Each record below should be given again exactly as it reads.

[Dataset entries]
☆ ☆ ☆ ☆

Relaxed structures: Np

Biaxial strain was applied to pure Np in the (001) plane. Positive strain is tensile. The atoms and the rest of the lattice relaxed, so that the only stress is the imposed one.

Np (P4/nmm), relaxed in r2SCAN (our DFT code):
{"group": "P4/nmm", "origin": 2, "cell": {"a": 4.57, "c": 3.475}, "sites": [["Np", "2a", 0.25, 0.75, 0], ["Np", "2c", 0.25, 0.25, 0.6924]]}

Np (P4/nmm), relaxed in SOGGA11 (VASP):
{"group": "P4/nmm", "origin": 2, "cell": {"a": 4.497, "c": 3.311}, "sites": [["Np", "2a", 0.25, 0.75, 0], ["Np", "2c", 0.25, 0.25, 0.6879]]}

Np (P4/nmm), relaxed in r2SCAN+SOC (our DFT code):
{"group": "P4/nmm", "origin": 2, "cell": {"a": 4.596, "c": 3.454}, "sites": [["Np", "2a", 0.25, 0.75, 0], ["Np", "2c", 0.25, 0.25, 0.6855]]}

Np (P4/nmm), relaxed in HSE06 (our DFT code):
{"group": "P4/nmm", "origin": 2, "cell": {"a": 4.509, "c": 3.496}, "sites": [["Np", "2a", 0.25, 0.75, 0], ["Np", "2c", 0.25, 0.25, 0.7022]]}

Np (P4/nmm), +1.2% biaxial strain in the (001) plane, relaxed in r2SCAN (our DFT code):
{"group": "P4/nmm", "origin": 2, "cell": {"a": 4.625, "c": 3.438}, "sites": [["Np", "2a", 0.25, 0.75, 0], ["Np", "2c", 0.25, 0.25, 0.6943]]}

Np (P4/nmm), +1.2% biaxial strain in the (001) plane, relaxed in PBEsol (our DFT code):
{"group": "P4/nmm", "origin": 2, "cell": {"a": 4.613, "c": 3.362}, "sites": [["Np", "2a", 0.25, 0.75, 0], ["Np", "2c", 0.25, 0.25, 0.682]]}

Np (P4/nmm), +1.2% biaxial strain in the (001) plane, relaxed in SOGGA11 (VASP):
{"group": "P4/nmm", "origin": 2, "cell": {"a": 4.55, "c": 3.259}, "sites": [["Np", "2a", 0.25, 0.75, 0], ["Np", "2c", 0.25, 0.25, 0.6926]]}

Np (P4/nmm), +1.2% biaxial strain in the (001) plane, relaxed in r2SCAN+SOC (our DFT code):
{"group": "P4/nmm", "origin": 2, "cell": {"a": 4.651, "c": 3.415}, "sites": [["Np", "2a", 0.25, 0.75, 0], ["Np", "2c", 0.25, 0.25, 0.687]]}

Np (P4/nmm), +2.4% biaxial strain in the (001) plane, relaxed in r2SCAN (our DFT code):
{"group": "P4/nmm", "origin": 2, "cell": {"a": 4.68, "c": 3.396}, "sites": [["Np", "2a", 0.25, 0.75, 0], ["Np", "2c", 0.25, 0.25, 0.6958]]}

Np (P4/nmm), +2.4% biaxial strain in the (001) plane, relaxed in PBEsol (our DFT code):
{"group": "P4/nmm", "origin": 2, "cell": {"a": 4.668, "c": 3.313}, "sites": [["Np", "2a", 0.25, 0.75, 0], ["Np", "2c", 0.25, 0.25, 0.6828]]}

Np (P4/nmm), +2.4% biaxial strain in the (001) plane, relaxed in SOGGA11 (VASP):
{"group": "P4/nmm", "origin": 2, "cell": {"a": 4.604, "c": 3.191}, "sites": [["Np", "2a", 0.25, 0.75, 0], ["Np", "2c", 0.25, 0.25, 0.6981]]}

Np (P4/nmm), +2.4% biaxial strain in the (001) plane, relaxed in r2SCAN+SOC (our DFT code):
{"group": "P4/nmm", "origin": 2, "cell": {"a": 4.706, "c": 3.37}, "sites": [["Np", "2a", 0.25, 0.75, 0], ["Np", "2c", 0.25, 0.25, 0.6876]]}

Np (P4/nmm), +3.6% biaxial strain in the (001) plane, relaxed in r2SCAN (our DFT code):
{"group": "P4/nmm", "origin": 2, "cell": {"a": 4.735, "c": 3.341}, "sites": [["Np", "2a", 0.25, 0.75, 0], ["Np", "2c", 0.25, 0.25, 0.6971]]}

Np (P4/nmm), +3.6% biaxial strain in the (001) plane, relaxed in PBEsol (our DFT code):
{"group": "P4/nmm", "origin": 2, "cell": {"a": 4.723, "c": 3.25}, "sites": [["Np", "2a", 0.25, 0.75, 0], ["Np", "2c", 0.25, 0.25, 0.6832]]}

Np (P4/nmm), +3.6% biaxial strain in the (001) plane, relaxed in SOGGA11 (VASP):
{"group": "P4/nmm", "origin": 2, "cell": {"a": 4.658, "c": 3.114}, "sites": [["Np", "2a", 0.25, 0.75, 0], ["Np", "2c", 0.25, 0.25, 0.7032]]}

Np (P4/nmm), +3.6% biaxial strain in the (001) plane, relaxed in r2SCAN+SOC (our DFT code):
{"group": "P4/nmm", "origin": 2, "cell": {"a": 4.762, "c": 3.318}, "sites": [["Np", "2a", 0.25, 0.75, 0], ["Np", "2c", 0.25, 0.25, 0.6876]]}

Np (P4/nmm), +3.6% biaxial strain in the (001) plane, relaxed in HSE06 (our DFT code):
{"group": "P4/nmm", "origin": 2, "cell": {"a": 4.671, "c": 3.368}, "sites": [["Np", "2a", 0.25, 0.75, 0], ["Np", "2c", 0.25, 0.25, 0.7096]]}

Np (P4/nmm), +3.6% biaxial strain in the (001) plane, other dimensions held, relaxed in r2SCAN (our DFT code):
{"group": "P4/nmm", "origin": 2, "cell": {"a": 4.735, "c": 3.475}, "sites": [["Np", "2a", 0.25, 0.75, 0], ["Np", "2c", 0.25, 0.25, 0.7039]]}

Np (P4/nmm), +3.6% biaxial strain in the (001) plane, other dimensions held, relaxed in PBEsol (our DFT code):
{"group": "P4/nmm", "origin": 2, "cell": {"a": 4.723, "c": 3.403}, "sites": [["Np", "2a", 0.25, 0.75, 0], ["Np", "2c", 0.25, 0.25, 0.6909]]}

Np (P4/nmm), +3.6% biaxial strain in the (001) plane, other dimensions held, relaxed in SOGGA11 (VASP):
{"group": "P4/nmm", "origin": 2, "cell": {"a": 4.658, "c": 3.311}, "sites": [["Np", "2a", 0.25, 0.75, 0], ["Np", "2c", 0.25, 0.25, 0.7107]]}

Np (P4/nmm), +3.6% biaxial strain in the (001) plane, other dimensions held, relaxed in r2SCAN+SOC (our DFT code):
{"group": "P4/nmm", "origin": 2, "cell": {"a": 4.762, "c": 3.454}, "sites": [["Np", "2a", 0.25, 0.75, 0], ["Np", "2c", 0.25, 0.25, 0.695]]}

☆ ☆ ☆ ☆

Response to this exercise =
Relaxed structures: Np

Biaxial strain was applied to pure Np in the (001) plane. Positive strain is tensile. The atoms and the rest of the lattice relaxed, so that the only stress is the imposed one.

Np (P4/nmm), relaxed in r2SCAN (our DFT code):
{"group": "P4/nmm", "origin": 2, "cell": {"a": 4.57, "c": 3.475}, "sites": [["Np", "2a", 0.25, 0.75, 0], ["Np", "2c", 0.25, 0.25, 0.6924]]}

Np (P4/nmm), relaxed in SOGGA11 (VASP):
{"group": "P4/nmm", "origin": 2, "cell": {"a": 4.497, "c": 3.311}, "sites": [["Np", "2a", 0.25, 0.75, 0], ["Np", "2c", 0.25, 0.25, 0.6879]]}

Np (P4/nmm), relaxed in r2SCAN+SOC (our DFT code):
{"group": "P4/nmm", "origin": 2, "cell": {"a": 4.596, "c": 3.454}, "sites": [["Np", "2a", 0.25, 0.75, 0], ["Np", "2c", 0.25, 0.25, 0.6855]]}

Np (P4/nmm), relaxed in HSE06 (our DFT code):
{"group": "P4/nmm", "origin": 2, "cell": {"a": 4.509, "c": 3.496}, "sites": [["Np", "2a", 0.25, 0.75, 0], ["Np", "2c", 0.25, 0.25, 0.7022]]}

Np (P4/nmm), +1.2% biaxial strain in the (001) plane, relaxed in r2SCAN (our DFT code):
{"group": "P4/nmm", "origin": 2, "cell": {"a": 4.625, "c": 3.438}, "sites": [["Np", "2a", 0.25, 0.75, 0], ["Np", "2c", 0.25, 0.25, 0.6943]]}

Np (P4/nmm), +1.2% biaxial strain in the (001) plane, relaxed in PBEsol (our DFT code):
{"group": "P4/nmm", "origin": 2, "cell": {"a": 4.613, "c": 3.362}, "sites": [["Np", "2a", 0.25, 0.75, 0], ["Np", "2c", 0.25, 0.25, 0.682]]}

Np (P4/nmm), +1.2% biaxial strain in the (001) plane, relaxed in SOGGA11 (VASP):
{"group": "P4/nmm", "origin": 2, "cell": {"a": 4.55, "c": 3.259}, "sites": [["Np", "2a", 0.25, 0.75, 0], ["Np", "2c", 0.25, 0.25, 0.6926]]}

Np (P4/nmm), +1.2% biaxial strain in the (001) plane, relaxed in r2SCAN+SOC (our DFT code):
{"group": "P4/nmm", "origin": 2, "cell": {"a": 4.651, "c": 3.415}, "sites": [["Np", "2a", 0.25, 0.75, 0], ["Np", "2c", 0.25, 0.25, 0.687]]}

Np (P4/nmm), +2.4% biaxial strain in the (001) plane, relaxed in r2SCAN (our DFT code):
{"group": "P4/nmm", "origin": 2, "cell": {"a": 4.68, "c": 3.396}, "sites": [["Np", "2a", 0.25, 0.75, 0], ["Np", "2c", 0.25, 0.25, 0.6958]]}

Np (P4/nmm), +2.4% biaxial strain in the (001) plane, relaxed in PBEsol (our DFT code):
{"group": "P4/nmm", "origin": 2, "cell": {"a": 4.668, "c": 3.313}, "sites": [["Np", "2a", 0.25, 0.75, 0], ["Np", "2c", 0.25, 0.25, 0.6828]]}

Np (P4/nmm), +2.4% biaxial strain in the (001) plane, relaxed in SOGGA11 (VASP):
{"group": "P4/nmm", "origin": 2, "cell": {"a": 4.604, "c": 3.191}, "sites": [["Np", "2a", 0.25, 0.75, 0], ["Np", "2c", 0.25, 0.25, 0.6981]]}

Np (P4/nmm), +2.4% biaxial strain in the (001) plane, relaxed in r2SCAN+SOC (our DFT code):
{"group": "P4/nmm", "origin": 2, "cell": {"a": 4.706, "c": 3.37}, "sites": [["Np", "2a", 0.25, 0.75, 0], ["Np", "2c", 0.25, 0.25, 0.6876]]}

Np (P4/nmm), +3.6% biaxial strain in the (001) plane, relaxed in r2SCAN (our DFT code):
{"group": "P4/nmm", "origin": 2, "cell": {"a": 4.735, "c": 3.341}, "sites": [["Np", "2a", 0.25, 0.75, 0], ["Np", "2c", 0.25, 0.25, 0.6971]]}

Np (P4/nmm), +3.6% biaxial strain in the (001) plane, relaxed in PBEsol (our DFT code):
{"group": "P4/nmm", "origin": 2, "cell": {"a": 4.723, "c": 3.25}, "sites": [["Np", "2a", 0.25, 0.75, 0], ["Np", "2c", 0.25, 0.25, 0.6832]]}

Np (P4/nmm), +3.6% biaxial strain in the (001) plane, relaxed in SOGGA11 (VASP):
{"group": "P4/nmm", "origin": 2, "cell": {"a": 4.658, "c": 3.114}, "sites": [["Np", "2a", 0.25, 0.75, 0], ["Np", "2c", 0.25, 0.25, 0.7032]]}

Np (P4/nmm), +3.6% biaxial strain in the (001) plane, relaxed in r2SCAN+SOC (our DFT code):
{"group": "P4/nmm", "origin": 2, "cell": {"a": 4.762, "c": 3.318}, "sites": [["Np", "2a", 0.25, 0.75, 0], ["Np", "2c", 0.25, 0.25, 0.6876]]}

Np (P4/nmm), +3.6% biaxial strain in the (001) plane, relaxed in HSE06 (our DFT code):
{"group": "P4/nmm", "origin": 2, "cell": {"a": 4.671, "c": 3.368}, "sites": [["Np", "2a", 0.25, 0.75, 0], ["Np", "2c", 0.25, 0.25, 0.7096]]}

Np (P4/nmm), +3.6% biaxial strain in the (001) plane, other dimensions held, relaxed in r2SCAN (our DFT code):
{"group": "P4/nmm", "origin": 2, "cell": {"a": 4.735, "c": 3.475}, "sites": [["Np", "2a", 0.25, 0.75, 0], ["Np", "2c", 0.25, 0.25, 0.7039]]}

Np (P4/nmm), +3.6% biaxial strain in the (001) plane, other dimensions held, relaxed in PBEsol (our DFT code):
{"group": "P4/nmm", "origin": 2, "cell": {"a": 4.723, "c": 3.403}, "sites": [["Np", "2a", 0.25, 0.75, 0], ["Np", "2c", 0.25, 0.25, 0.6909]]}

Np (P4/nmm), +3.6% biaxial strain in the (001) plane, other dimensions held, relaxed in SOGGA11 (VASP):
{"group": "P4/nmm", "origin": 2, "cell": {"a": 4.658, "c": 3.311}, "sites": [["Np", "2a", 0.25, 0.75, 0], ["Np", "2c", 0.25, 0.25, 0.7107]]}

Np (P4/nmm), +3.6% biaxial strain in the (001) plane, other dimensions held, relaxed in r2SCAN+SOC (our DFT code):
{"group": "P4/nmm", "origin": 2, "cell": {"a": 4.762, "c": 3.454}, "sites": [["Np", "2a", 0.25, 0.75, 0], ["Np", "2c", 0.25, 0.25, 0.695]]}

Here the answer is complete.